Kubernetes v1.36: Tiered Memory Protection with Memory QoS
Memory management has always been one of the trickier aspects of running containers at scale. You set resource requests and limits, hope nothing goes wrong, and then debug mysterious OOM (out-of-memory) kills at 3 AM. Kubernetes v1.36 is making this situation materially better with significant updates to Memory QoS, a feature that’s been evolving since v1.22. The new tiered memory protection system gives the Linux kernel much more nuanced guidance about which containers deserve memory when resources get tight, moving beyond the blunt instrument of hard limits.
Here’s what’s actually happening under the hood.
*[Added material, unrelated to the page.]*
{"formula": "(10-2) triclinic As5Pd4Pt16Se11 surface", "sg": "P1", "xc": "r²SCAN", "γ_surf [J m⁻²]": 0.8}
{"formula": "trigonal Cd6Nd2O9", "sg": "P-31m", "xc": "r²SCAN", "remark": "4f levels left out", "theoretical energy band gap [eV]": 1.1}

Memory QoS leverages cgroup v2’s memory controller to set protection levels on container memory based on their Quality of Service (QoS) class. In practical terms, this means Guaranteed pods (those with matching requests and limits) get the highest protection, Burstable pods sit in the middle, and Best Effort pods get protection only if spare memory exists. When the system faces memory pressure, the kernel uses these hints to reclaim memory proportionally rather than just killing pods arbitrarily. Kubernetes v1.36 adds opt-in memory reservation—allowing you to reserve memory for the kubelet and system daemons—plus better observability through metrics that show memory protection levels and actual usage patterns. You’re essentially giving the kernel a decision-making framework instead of leaving it to guess.
Why does this matter? Consider a cluster running both batch processing jobs and latency-sensitive services. Without tiered protection, a memory spike in your batch jobs could trigger an OOM kill in your critical API service—the kernel has no way to know the difference in importance. With Memory QoS properly configured, your Guaranteed pods (which should be your critical services) maintain their memory guarantees even when Best Effort jobs spike. For teams managing multi-tenant clusters or running heterogeneous workloads, this reduces the operational firefighting and makes resource allocation predictable. The new observability features also mean you can finally see why a pod was evicted instead of just noticing it disappeared.
Getting started requires enabling the MemoryQoS feature gate (it’s alpha, so expect some iteration) and understanding your workload’s QoS classes. Start by auditing which pods should be Guaranteed versus Burstable, then monitor the new memory protection metrics to validate the kernel is actually honoring your tiers. This won’t magically fix over-provisioned clusters, but it will make the memory you do have go further and more predictably.